LIST OF TASKS:
1 > In what programming language is the Fingerprint Module written, according to the Mesa Suite text?
2 > Using the text about the Mesa Suite, explain in one to three sentences how the modules can be used and what this use makes possible.
3 > List the five modules that the Mesa Suite text says are currently in the suite.

-------- TEXT FOR ANALYSIS

Mesa Suite Version 1.2
Fingerprint Module
Copyright (c) 2003 Mesa Analytics & Computing, LLC 

John D. MacCuish and Norah E. MacCuish

www.mesaac.com
support@mesaac.com








The Fingerprint Module in the Mesa Suite

The Mesa Suite is a collection of application modules for research and applications (diversity selection, library analysis, compound acquistion, lead hopping, HTS data analysis, database systems, etc.) for chemical information systems.  The modules can be used separately or in tandem to perform a variety of 2D and 3D tasks.  Currently there are five modules:  Shape, Fingerprint, Grouping, Diversity, and ChemTattoo.  Aside from the standalone module applications, a Khoros interface from Khoral Research is also available for each module.   Presently we support Linux, Windows, and Irix 6.5 platforms. 

The Fingerprint Module is written in C++ and requires OECHEM from OpenEye Scientific Software, Inc. (www.eyesopen.com ).

----------------
-------- THE DATA

Relaxed crystal structures

Fe(SO4)F (C2/c), relaxed in r2SCAN+U:
{"group": "C2/c", "cell": {"a": 6.802, "b": 7.874, "c": 7.23, "beta": 117.18}, "sites": [["Fe", "4b", 0, 0.5, 0], ["S", "4e", 0, 0.1647, 0.25], ["O", "8f", 0.1791, 0.0556, 0.3971], ["O", "8f", 0.0862, 0.2712, 0.1349], ["F", "4e", 0, 0.5862, 0.25]]}

FePO4 (C2221), relaxed in r2SCAN+U:
{"group": "C222_1", "cell": {"a": 7.236, "b": 7.215, "c": 7.101}, "sites": [["Fe", "4b", 0, 0.1878, 0.25], ["P", "4a", 0.3159, 0, 0], ["O", "8c", 0.1964, 0.0367, 0.1746], ["O", "8c", 0.4382, 0.1691, 0.9596]]}

Fe(OH)3 (R3c), relaxed in r2SCAN+U:
{"group": "R3c", "cell": {"a": 5.283, "c": 13.687}, "sites": [["Fe", "6a", 0, 0, 0], ["O", "18b", 0.3682, -0.0028, 0.2541], ["H", "18b", 0.2132, -0.1126, 0.3012]]}

Fe(OH)2F (Cc), relaxed in r2SCAN+U:
{"group": "Cc", "cell": {"a": 8.312, "b": 5.176, "c": 5.285, "beta": 117.73}, "sites": [["Fe", "4a", 0, 0.2553, 0], ["F", "4a", 0.2548, 0.63, 0.7395], ["O", "4a", 0.4351, 0.0909, 0.7879], ["O", "4a", 0.0702, 0.0834, 0.7221], ["H", "4a", 0.48, 0.2207, 0.9446], ["H", "4a", 0.1962, 0.1141, 0.7634]]}

FeAlO2(OH)2 (Fdd2), relaxed in r2SCAN+U:
{"group": "Fdd2", "cell": {"a": 9.636, "b": 8.57, "c": 5.919}, "sites": [["Fe", "8a", 0, 0, 0], ["Al", "8a", 0, 0, 0.5282], ["O", "16b", 0.1766, 0.1212, 0.0055], ["O", "16b", 0.1743, 0.1206, 0.5319], ["H", "16b", 0.2382, 0.0242, 0.5232]]}

NaFe(PO4)F (C2/c), relaxed in r2SCAN+U:
{"group": "C2/c", "cell": {"a": 6.557, "b": 8.468, "c": 7.251, "beta": 115.64}, "sites": [["Fe", "4b", 0, 0.5, 0], ["Na", "4e", 0, 0.8375, 0.25], ["P", "4e", 0, 0.1843, 0.25], ["O", "8f", 0.1823, 0.0742, 0.403], ["O", "8f", 0.1027, 0.288, 0.1358], ["F", "4e", 0, 0.5824, 0.25]]}

Fe(OH)2F (C2), relaxed in r2SCAN:
{"group": "C2", "cell": {"a": 9.057, "b": 5.178, "c": 5.491, "beta": 124.99}, "sites": [["Fe", "4c", 0.75, 0.25, 0.256], ["F", "2a", 0, 0.6149, 0], ["F", "2b", 0, 0.3752, 0.5], ["O", "4c", 0.1865, 0.0639, -0.0058], ["O", "4c", 0.827, 0.9534, 0.5265], ["H", "4c", 0.184, 0.1984, 0.1148], ["H", "4c", 0.9574, 0.9714, 0.6734]]}
Relaxed point defects in Li8Ti18N27 (P-31m)

Each is one defect in a periodic cell, named by the atoms that it adds and removes. Nearby atoms may have rearranged, and its site needn't be the most stable one. Unless it was free, the lattice is the bulk crystal's, which may come from another functional.

One interstitial H atom (HLi24N81Ti54), relaxed in r2SCAN with the lattice free:
160
Lattice="0.0026 8.9924 0.0165 -7.789 4.494 0.0165 20.7502 0.0471 22.2862" pbc="T T T"
Li -5.143 3.128 0.034
Li -5.189 6.007 0.016
Li -0.133 6.02 0.034
Li -2.604 7.5 0.016
N 0.87 1.559 1.48
N -1.726 2.994 1.484
N -4.376 4.524 1.489
N 0.82 4.531 1.47
N -1.726 6.054 1.489
N -4.322 7.491 1.491
N 0.868 7.498 1.492
N -1.778 9.02 1.496
N -4.328 10.551 1.487
Ti 1.728 3.039 2.374
Ti -0.891 4.519 2.381
Ti -3.465 6.006 2.389
Ti 1.723 6.017 2.385
Ti -0.87 7.537 2.393
Ti -3.489 9.017 2.39
Ti 1.703 9.022 2.393
Ti -0.868 10.505 2.395
Ti -3.462 12.026 2.398
N 2.585 1.526 3.74
N -0.01 3.025 3.744
N -2.607 4.521 3.738
N 2.586 4.523 3.733
N -0.01 9.019 3.747
N -0.009 6.02 3.752
N -2.608 7.519 3.757
N 2.587 7.519 3.752
N -2.608 10.516 3.761
Ti 3.455 3.018 5.035
Ti 0.851 4.52 5.039
Ti -1.738 6.022 5.046
Ti 3.455 6.024 5.039
Ti 0.859 7.513 5.049
Ti 3.449 9.017 5.046
Ti -1.745 9.016 5.053
Ti 0.86 10.52 5.053
Ti -1.737 12.01 5.058
N 4.319 1.521 5.995
N 1.722 3.02 6.001
N -0.875 4.518 6.006
N 4.319 4.519 6.001
N 1.723 6.016 6.007
N -0.874 7.515 6.012
N 4.321 7.517 6.006
N 1.724 9.015 6.012
N -0.873 10.513 6.017
Li 5.185 3.018 7.404
Li 2.589 4.517 7.406
Li -0.007 6.014 7.416
Li 5.186 6.017 7.41
Li 2.591 7.514 7.416
Li -0.006 9.013 7.419
Li 5.187 9.014 7.413
Li 2.591 10.512 7.421
Li -0.006 12.01 7.426
N 6.052 1.519 8.864
N 3.455 3.017 8.869
N 0.859 4.515 8.875
N 6.052 4.516 8.87
N 3.456 6.015 8.875
N 0.86 7.512 8.881
N 6.053 7.514 8.875
N 3.457 9.012 8.881
N 0.861 10.51 8.886
Ti 6.919 3.016 9.807
Ti 4.322 4.514 9.812
Ti 1.726 6.012 9.818
Ti 6.92 6.013 9.813
Ti 4.323 7.511 9.818
Ti 1.727 9.009 9.824
Ti 6.92 9.011 9.818
Ti 4.324 10.509 9.824
Ti 1.728 12.007 9.829
N 7.785 1.515 11.133
N 5.189 3.013 11.138
N 2.592 4.511 11.144
N 7.786 4.513 11.138
N 5.189 6.011 11.144
N 2.593 7.509 11.149
N 7.787 7.51 11.144
N 5.19 9.008 11.15
N 2.594 10.506 11.155
Ti 11.249 1.514 12.458
Ti 8.652 3.013 12.464
Ti 6.055 4.51 12.469
Ti 11.249 4.512 12.464
Ti 8.653 6.01 12.469
Ti 6.056 7.508 12.475
Ti 11.25 7.509 12.468
Ti 8.654 9.007 12.474
Ti 6.057 10.505 12.48
N 12.115 3.011 13.402
N 9.52 4.509 13.407
N 6.923 6.007 13.412
N 12.116 6.009 13.408
N 9.52 7.507 13.413
N 6.924 9.005 13.419
N 12.117 9.006 13.413
N 9.521 10.504 13.419
N 6.924 12.002 13.424
Li 12.986 1.513 14.859
Li 10.387 3.007 14.861
Li 7.786 4.513 14.869
Li 12.983 4.508 14.871
Li 10.387 6.007 14.868
Li 7.786 7.502 14.876
Li 12.983 7.505 14.868
Li 10.386 9.005 14.872
Li 7.792 10.499 14.878
N 13.847 3.012 16.277
N 11.259 4.509 16.285
N 8.657 6.006 16.28
N 13.844 6.001 16.285
N 11.255 7.501 16.288
N 8.653 8.999 16.293
N 13.849 9.003 16.28
N 11.259 10.503 16.293
N 8.658 11.999 16.29
Ti 14.712 1.513 17.237
Ti 12.115 2.999 17.237
Ti 9.523 4.498 17.229
Ti 14.724 4.505 17.237
Ti 12.117 6.009 17.243
Ti 9.518 7.5 17.237
Ti 14.721 7.499 17.229
Ti 12.125 9.004 17.237
Ti 9.523 10.501 17.263
N 15.575 2.992 18.545
N 10.381 6.003 18.548
N 15.587 6.003 18.536
N 12.989 7.509 18.548
N 15.585 8.999 18.543
N 12.991 4.494 18.578
N 10.386 9.006 18.557
N 13.002 10.498 18.561
N 10.389 11.993 18.552
Ti 16.515 1.495 19.845
Ti 13.83 3.041 19.909
Ti 11.279 4.504 19.916
Ti 16.465 4.511 19.895
Ti 13.838 5.982 19.916
Ti 11.245 7.519 19.917
Ti 16.442 7.514 19.896
Ti 13.829 8.935 19.861
Ti 11.242 10.486 19.912
N 17.3 2.976 20.788
N 14.748 4.497 20.805
N 12.104 6.031 20.807
N 17.294 6.037 20.796
N 14.692 7.483 20.801
N 12.154 8.995 20.804
N 17.344 9.014 20.801
N 12.112 11.966 20.822
N 14.718 10.499 20.891
H 14.967 10.069 21.789
Li 18.165 1.548 22.287
Li 12.958 7.533 22.303

Relaxed structures: MoCo2Cu

In MoCo2Cu, every Mo atom was replaced by Nb, Ta or W. Each began in the structure of MoCo2Cu, and the atoms and the lattice relaxed within its symmetry.

MoCo2Cu (I4/mmm), relaxed in TM (VASP):
{"group": "I4/mmm", "cell": {"a": 3.684, "c": 6.846}, "sites": [["Co", "4d", 0, 0.5, 0.25], ["Cu", "2b", 0, 0, 0.5], ["Mo", "2a", 0, 0, 0]]}

MoCo2Cu (I4/mmm), relaxed in HSE12s (our DFT code):
{"group": "I4/mmm", "cell": {"a": 3.711, "c": 6.64}, "sites": [["Co", "4d", 0, 0.5, 0.25], ["Cu", "2b", 0, 0, 0.5], ["Mo", "2a", 0, 0, 0]]}

TaCo2Cu (started in Fm-3m), relaxed in r2SCAN (VASP):
{"group": "I4/mmm", "cell": {"a": 4.098, "c": 5.797}, "sites": [["Co", "4d", 0, 0.5, 0.25], ["Cu", "2b", 0, 0, 0.5], ["Ta", "2a", 0, 0, 0]]}

TaCo2Cu (Fm-3m), relaxed in HSE12s (our DFT code):
{"group": "Fm-3m", "cell": {"a": 5.779}, "sites": [["Co", "8c", 0.25, 0.25, 0.25], ["Cu", "4b", 0, 0, 0.5], ["Ta", "4a", 0, 0, 0]]}

TaCo2Cu (started in Fm-3m), relaxed in HSE06 (our DFT code):
{"group": "I4/mmm", "cell": {"a": 4.092, "c": 5.785}, "sites": [["Co", "4d", 0, 0.5, 0.25], ["Cu", "2b", 0, 0, 0.5], ["Ta", "2a", 0, 0, 0]]}

WCo2Cu (I4/mmm), relaxed in PBEsol (our DFT code):
{"group": "I4/mmm", "cell": {"a": 3.688, "c": 6.796}, "sites": [["Co", "4d", 0, 0.5, 0.25], ["Cu", "2b", 0, 0, 0.5], ["W", "2a", 0, 0, 0]]}

WCo2Cu (I4/mmm), relaxed in TM (VASP):
{"group": "I4/mmm", "cell": {"a": 3.695, "c": 6.823}, "sites": [["Co", "4d", 0, 0.5, 0.25], ["Cu", "2b", 0, 0, 0.5], ["W", "2a", 0, 0, 0]]}

WCo2Cu (I4/mmm), relaxed in r2SCAN (VASP):
{"group": "I4/mmm", "cell": {"a": 3.717, "c": 6.766}, "sites": [["Co", "4d", 0, 0.5, 0.25], ["Cu", "2b", 0, 0, 0.5], ["W", "2a", 0, 0, 0]]}

WCo2Cu (I4/mmm), relaxed in HSE12s (our DFT code):
{"group": "I4/mmm", "cell": {"a": 3.724, "c": 6.619}, "sites": [["Co", "4d", 0, 0.5, 0.25], ["Cu", "2b", 0, 0, 0.5], ["W", "2a", 0, 0, 0]]}

WCo2Cu (I4/mmm), relaxed in HSE06 (our DFT code):
{"group": "I4/mmm", "cell": {"a": 3.709, "c": 6.718}, "sites": [["Co", "4d", 0, 0.5, 0.25], ["Cu", "2b", 0, 0, 0.5], ["W", "2a", 0, 0, 0]]}

NbCo2Cu (I4/mmm), held on the lattice of MoCo2Cu, spin-polarized, relaxed in PBEsol (our DFT code):
{"group": "I4/mmm", "cell": {"a": 3.672, "c": 6.821}, "sites": [["Co", "4d", 0, 0.5, 0.25], ["Cu", "2b", 0, 0, 0.5], ["Nb", "2a", 0, 0, 0]]}

NbCo2Cu (I4/mmm), held on the lattice of MoCo2Cu, spin-polarized, relaxed in r2SCAN (VASP):
{"group": "I4/mmm", "cell": {"a": 3.703, "c": 6.796}, "sites": [["Co", "4d", 0, 0.5, 0.25], ["Cu", "2b", 0, 0, 0.5], ["Nb", "2a", 0, 0, 0]]}

NbCo2Cu (I4/mmm), held on the lattice of MoCo2Cu, spin-polarized, relaxed in HSE12s (our DFT code) (doubtful):
{"group": "I4/mmm", "cell": {"a": 3.711, "c": 6.64}, "sites": [["Co", "4d", 0, 0.5, 0.25], ["Cu", "2b", 0, 0, 0.5], ["Nb", "2a", 0, 0, 0]]}

NbCo2Cu (I4/mmm), held on the lattice of MoCo2Cu, spin-polarized, relaxed in HSE06 (our DFT code) (doubtful):
{"group": "I4/mmm", "cell": {"a": 3.691, "c": 6.745}, "sites": [["Co", "4d", 0, 0.5, 0.25], ["Cu", "2b", 0, 0, 0.5], ["Nb", "2a", 0, 0, 0]]}

Relaxed crystal structures

Ti5Si4 (P41212), relaxed in r2SCAN:
{"group": "P4_12_12", "cell": {"a": 6.684, "c": 12.157}, "sites": [["Ti", "4a", 0.1713, 0.1713, 0], ["Ti", "8b", 0.0028, 0.3458, 0.2178], ["Ti", "8b", 0.0041, 0.8507, 0.1219], ["Si", "8b", 0.0453, 0.3007, 0.8131], ["Si", "8b", 0.1427, 0.7946, 0.9227]]}

Ti2Ge3 (Cmce), relaxed in r2SCAN:
{"group": "Cmce", "cell": {"a": 5.503, "b": 18.585, "c": 6.561}, "sites": [["Ti", "8e", 0.25, 0.1676, 0.25], ["Ti", "8f", 0, 0.0783, 0.5644], ["Ge", "8e", 0.25, 0.0255, 0.25], ["Ge", "8f", 0, 0.1224, 0.9326], ["Ge", "8f", 0, 0.2239, 0.5723]]}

----------------

EXERCISE SOLUTIONS:
1 > The Fingerprint Module is written in C++.

2 > The modules can be used separately or in tandem. Used in these ways, they perform a variety of 2D and 3D tasks.

3 > Shape, Fingerprint, Grouping, Diversity, and ChemTattoo.